Head Chef - #1112850

Stuttgart Blackforest Pte. Ltd.


Date: 10 hours ago
District: Singapore
Salary: $5,500 - $8,000 / month
Contract type: Full time
Work schedule: Full day
Stuttgart Blackforest Pte. Ltd.

1. Culinary Leadership & Menu Development together with Executive Chef

• Design and update menus that reflect the restaurant’s concept, seasonality, and market trends.

• Create innovative, visually appealing, and consistently high-quality dishes.

• Standardize recipes and presentation guidelines for consistency.

• Reporting all the information about the kitchen and restaurant directly to Executive Chef.

2. Kitchen Management

• Lead, mentor, and inspire the kitchen brigade, from sous chefs to kitchen assistants.

• Schedule staff, assign duties, and ensure full coverage during service.

• Foster a collaborative and disciplined work environment.

3. Quality Control & Food Safety

• Maintain the highest standards of food quality, taste, and presentation.

• Implement and monitor HACCP or equivalent food safety protocols.

• Oversee storage, stock rotation, and waste management to ensure freshness and minimize loss.
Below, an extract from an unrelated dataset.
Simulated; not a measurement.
{"step": "CH2C(O)NC* → CH2CO* + CN*", "face": "Ni(111)", "about": "Part of a network of reactions for the thermal atomic layer deposition of Ni on itself. The slab was cut from the crystal at rev-vdW-DF2's lattice (a = 3.497 Å), and is 6.1 Å thick, with its lowest 50% of atoms held. It's a magnet in rev-vdW-DF2, with up to 0.7 μB on an atom, and the learned potentials that proposed its structures take no spin. In rev-vdW-DF2's tests of this slab with Cl, CO and an adatom, a finer k-mesh than the energies' moved an energy of adsorption by up to 0.01 eV (0.8%), a wider cell (where the site was the same) by 0.007 eV (0.4%), and more held layers by 0.01 eV (0.6%), where the percentages are of those energies' mean size. r²SCAN+rVV10 makes the clean slab a stronger magnet than rev-vdW-DF2 does (0.81 μB an atom against 0.65), and can stand apart on it: counted from CH₄ and H₂, it puts a C atom 0.48 eV higher, against at most 0.13 on the pure metals without spin.", "method": "Plane-wave PAW DFT in our DFT code. rev-vdW-DF2 made the structures and vibrations, from starts that learned potentials proposed, and r²SCAN+rVV10, optB88-vdW and RPBE are single points on those structures. optB88-vdW is close kin to rev-vdW-DF2, so their agreement shows little, and RPBE has no dispersion, so it binds large fragments too weakly. A star marks what is adsorbed. Each fragment is alone in its cell on a clean face, where a film that grows is crowded and rough. Energies are electronic, with no zero-point energy unless they say so. The slab is Ni64, with its lowest 32 atoms held, in a cell of 0.85 nm² by 22.5 Å, with a dipole correction. Its k-mesh is 2×2 shifted for structures and 3×3 shifted for energies, which are extrapolated from a Gaussian smearing of 0.2 eV. Each energy had a search for lower electronic states. rev-vdW-DF2's also tested for a magnet, and the other methods have spin only where it found one. Reactants and products are each at their lowest found, and apart, from runs that aren't among those timed here. Atoms count as bonded within 1.22 times the sum of their covalent radii plus 0.1 Å, and hollows of different stacking aren't told apart.", "search": "The learned potential PET-MAD began 18 scans and 40 guesses with the bonds half made, and refined the lowest, which it also tried at 24 other places. Another learned potential climbed from 32 copies of the lowest tops. DFT tried 4 of the lowest paths, and a lower one may exist. Moves between sites and conformers are taken to be faster than the step. One calculator jumped between all these structures, which is the likely cause of any warning on its trajectory's energy.", "known_errors": ["Against 15 barriers of small molecules on Ru, Rh, Ir and NiAl, derived from measurements (three are those of functionals that match molecular beams, one of them RPBE), the mean absolute error was 0.41 eV (46% of the mean size) in rev-vdW-DF2, 0.50 (55%) in r²SCAN+rVV10, 0.35 (39%) in optB88-vdW and 0.16 (18%) in RPBE. On average rev-vdW-DF2 put the 7 from the gas 0.56 eV (77%) too low, the 5 splittings on the surface 0.29 eV (31%) too low and the 3 recombinations 0.28 eV (22%) too high. In rev-vdW-DF2, 29 differences between them of over 0.2 eV (0.87 on average) were 58% off, and 86% had the right sign. So rev-vdW-DF2 missed our pass mark (0.2 eV and 25%, with differences under 50% off and 85% right in sign). RPBE met it. Trends between faces are barely tested. No measured case had a halogen, a precursor or a large ligand, or was on Mo or a silicide.", "A random 162 steps were searched again on PET-MAD alone, about three times as hard and from another seed. In rev-vdW-DF2 its top was over 0.1 eV lower (about 14% of a typical barrier) in 24, and that much higher in 11. Only 10 of the lower ones were converged saddles that lead to the products, and those were at most 0.5 eV lower.", "As a test of the program alone, VASP made r²SCAN+rVV10 single points on the same structures for 83 steps of smaller fragments without spin. Its barriers differed from our DFT code's by a mean 0.003 eV (0.5% of their mean size), and by at most 0.01."], "outcome": "The top is a saddle that was converged on DFT's forces, with a negative curvature along its mode. DFT relaxations from its two sides gave the structures before and after it.", "top_above_the_reactants_eV": {"rev-vdW-DF2": 0.55, "r²SCAN+rVV10": 0.66, "optB88-vdW": 0.56, "RPBE": 0.46, "range": "0.20 eV, 36% of their mean size (0.11 eV without RPBE)"}, "reaction_energy_eV": {"rev-vdW-DF2": -0.09, "r²SCAN+rVV10": -0.23, "optB88-vdW": -0.04, "RPBE": -0.03, "range": "0.20 eV, of values near zero (0.19 eV without RPBE)", "signs": "too near zero to tell"}, "rates": {"about": "By transition-state theory, at kT/h over the highest in free energy of the top and the two sides, with no tunnelling, diffusion or count of equivalent paths. Where two fragments meet, a constant is per site, and is to be multiplied by both coverages. The adsorbate's atoms vibrate harmonically on a rigid slab, with imaginary modes and those under 50 cm⁻¹ raised to that, which understates the entropy of what is loosely bound.", "°C": [200, 300, 400], "forward": {"rev-vdW-DF2_zero_point_change_to_the_top_eV": -0.11, "rev-vdW-DF2_prefactor_over_the_top_at_300_°C_per_s": "3.8e+13", "log10_rate_constant_per_s": {"rev-vdW-DF2": [8.7, 9.6, 10.3], "r²SCAN+rVV10": [7.5, 8.7, 9.5], "optB88-vdW": [8.6, 9.6, 10.3], "RPBE": [9.7, 10.5, 11.0], "range": [2.2, 1.8, 1.5], "range_without_RPBE": [1.2, 0.9, 0.8]}}, "backward": {"rev-vdW-DF2_zero_point_change_to_the_top_eV": -0.01, "rev-vdW-DF2_prefactor_over_the_top_at_300_°C_per_s": "1.0e+13", "log10_rate_constant_per_s": {"rev-vdW-DF2": [6.3, 7.5, 8.3], "r²SCAN+rVV10": [3.5, 5.2, 6.4], "optB88-vdW": [6.6, 7.8, 8.6], "RPBE": [7.8, 8.7, 9.4], "range": [4.3, 3.5, 3.0], "range_without_RPBE": [3.1, 2.6, 2.2]}}}, "in_rev-vdW-DF2": {"apart": {"CH2C(O)NC*": "C to 3 Ni; N to 1 Ni; C to 1 Ni (×2); O to 1 Ni", "CH2CO*": "C to 2 Ni; C to 3 Ni; O to 1 Ni", "CN*": "C to 3 Ni; N to 3 Ni"}, "along_the_path": {"before": {"eV_against_the_top_on_the_structures_mesh": -0.4, "parting_N2–C3_Å": 1.47, "bonded": "C to 3 Ni; N to 1 Ni; C to 2 Ni"}, "top": {"eV_against_the_top_on_the_structures_mesh": 0.0, "parting_N2–C3_Å": 1.97, "bonded": "C to 3 Ni (×2); N to 1 Ni; C to 1 Ni"}, "after": {"eV_against_the_top_on_the_structures_mesh": -0.37, "parting_N2–C3_Å": 2.98, "bonded": "C to 3 Ni (×2); N to 1 Ni; C to 1 Ni"}}, "at_the_top": {"bonds_to_the_slab_Å": {"C1–Ni(s)": [1.88, 1.93, 2.0], "N2–Ni(s)": [2.1], "C3–Ni(s)": [2.04], "C4–Ni(s)": [2.1, 2.15, 2.3]}, "own_bonds_Å": {"C1–N2": 1.24, "C3–C4": 1.47, "C4–H5": 1.12, "C4–H6": 1.11, "C3–O7": 1.19}, "bader_charge_e": -0.83, "bader_charges_e": {"C1": 0.38, "N2": -1.07, "C3": 1.0, "C4": -0.25, "H5": 0.08, "H6": 0.07, "O7": -1.05}, "work_function_eV": {"clean": 5.33, "with_it": 5.45}, "d_band_centre_of_the_bonded_atoms_when_clean_eV": -1.46, "moment_of_the_cell_μB": {"clean": 41.45, "with_it": 39.93}, "largest_move_of_a_slab_atom_Å": 0.14, "wavenumbers_cm-1": "301i 101 129 169 177 266 282 310 359 404 448 493 609 860 959 1010 1273 1601 1796 2742 2899", "structure_Å": "C1 0.00 0.00 1.29; N2 0.34 -0.96 1.99; C3 2.25 -1.41 2.17; C4 2.30 -2.80 1.72; H5 1.34 -3.33 1.98; H6 3.17 -3.31 2.18; O7 2.80 -0.68 2.92; Ni(s) -0.07 -1.53 0.01; Ni(s) -1.26 0.73 0.11; Ni(s) 1.22 0.78 0.02; Ni(s) 2.47 -1.43 0.13; Ni(s) 1.22 -3.62 0.05; Ni(s) 3.68 -3.57 0.05"}}, "run_times": ["a search for a fragment's poses with the learned potential PET-MAD (71 atoms): 476 s on 16 vCPUs (AMD EPYC).", "a search for a step's saddles with the learned potential PET-MAD (71 atoms): 882 s on 16 vCPUs (AMD EPYC).", "rev-vdW-DF2 search for a saddle and its ends in our DFT code, with the learned potential PET-MAD choosing the steps, 2 runs (71 atoms): 496 to 1,119 s each on 16 vCPUs (AMD EPYC).", "rev-vdW-DF2 relaxation of a slab in our DFT code (64 atoms): 78 s on 16 vCPUs (AMD EPYC).", "rev-vdW-DF2 single point on a slab in our DFT code, with a search for lower electronic states, 3 runs (64 to 71 atoms): 144 to 168 s each on 16 vCPUs (AMD EPYC, Intel Xeon).", "r²SCAN+rVV10 single point on a slab in our DFT code, with a search for lower electronic states, 2 runs (64 to 71 atoms): 474 to 550 s each on 16 vCPUs (AMD EPYC, Intel Xeon).", "optB88-vdW single point on a slab in our DFT code, with a search for lower electronic states, 2 runs (64 to 71 atoms): 158 to 218 s each on 16 vCPUs (AMD EPYC).", "RPBE single point on a slab in our DFT code, with a search for lower electronic states, 2 runs (64 to 71 atoms): 204 to 316 s each on 16 vCPUs (Intel Xeon).", "searches for saddles and their ends with a learned potential, and not DFT (71 atoms): 22 s on one shared H100.", "rev-vdW-DF2 force constants of an adsorbate by finite differences in our DFT code, 2 runs (71 atoms): 814 to 1,614 s each on 16 vCPUs (Intel Xeon)."]}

4. Cost Control & Budgeting

• Manage food costs, labor costs, and inventory to meet financial targets.

• Negotiate with suppliers and source the best ingredients within budget.

• Monitor and control portion sizes to ensure profitability without compromising quality.

5. Operational Excellence

• Ensure kitchen equipment is maintained, cleaned, and repaired as needed.

• Work closely with the front-of-house team to ensure smooth service.

• Anticipate and resolve kitchen issues before they impact guests.

6. Staff Development & Training

• Recruit, train, and develop kitchen staff for skill growth and succession planning.

• Provide regular feedback, conduct performance reviews, and enforce discipline when necessary.

7. Brand & Guest Experience

• Represent the restaurant in media appearances, culinary events, when the Executive Chef is not present.

• Stay up to date on culinary trends to keep the restaurant’s offerings competitive and exciting.

Skills & Qualifications

• Strong in European (mainly French) and Asian Cuisine (mainly Indonesian or Peranakan)

• Proven experience as a Head Chef or Executive Chef in a high-quality or fine dining establishment.

• Culinary diploma or equivalent professional certification preferred.

• Strong leadership, organization, and communication skills.

• In-depth knowledge of cooking techniques, flavor profiles, and plating aesthetics.

• Financial literacy and experience managing food and labor budgets.

• Ability to thrive under pressure in a fast-paced environment.